The thing that never ceases to delight me about Twitter or Instagram is when I discover someone with a meager follower count who is creating or retweeting fantastic and original content. But it’s not easy to find these people because Twitter and Instagram amplify popular content over high-quality original content. Sometimes popular content is also high quality, but I’d posit that most of the time popular content is the same only unoriginal, salacious stuff that gets repackaged and shipped over and over again.
I know from my own experience that blogging or tweeting can feel like screaming into a pillow. You can shout all you want, most of the time people won’t hear you. It’s lonely out there.
There isn’t a product right now filtering and amplifying quality content that’s tailored to someone’s individual taste. A product that bubbles up stuff that you’ll love but don’t know it yet. StumbleUpon was the closest product to getting this right, and it may still get it right down the line as some other incarnation. It’s also why daily digest emails have seen a resurgence in popularity – people like to get customized, curated and packaged reading lists.

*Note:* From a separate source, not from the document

LaYAl$_{2}$O$_{6}$ (space group R32), -1.2% (0001) biaxial strain / PET-OMAD-S (machine-learned potential) / energy relative to the unstrained cell: 4.384 meV/atom / mean in-plane stress, positive in tension: -5.566 GPa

Right now, you’ve got to scratch and peck for these hidden diamonds. Discovering magical content that hasn’t been noticed or amplified, reminds of me of a verse from Thomas Gray’s Elegy Written in a Country Churchyard where he writes about a flower blooming unseen and wasting is sweetness on the desert air.
I hope someone invents a product where quality bests popularity.
Here’s the extract from the poem:
“Perhaps in this neglected spot is laid
Some heart once pregnant with celestial fire;
Hands, that the rod of empire might have sway’d,
Or wak’d to ecstasy the living lyre.
But Knowledge to their eyes her ample page
Rich with the spoils of time did ne’er unroll;
Chill Penury repress’d their noble rage,
And froze the genial current of the soul.
Full many a gem of purest ray serene,
The dark unfathom’d caves of ocean bear:
Full many a flow’r is born to blush unseen,
And waste its sweetness on the desert air.”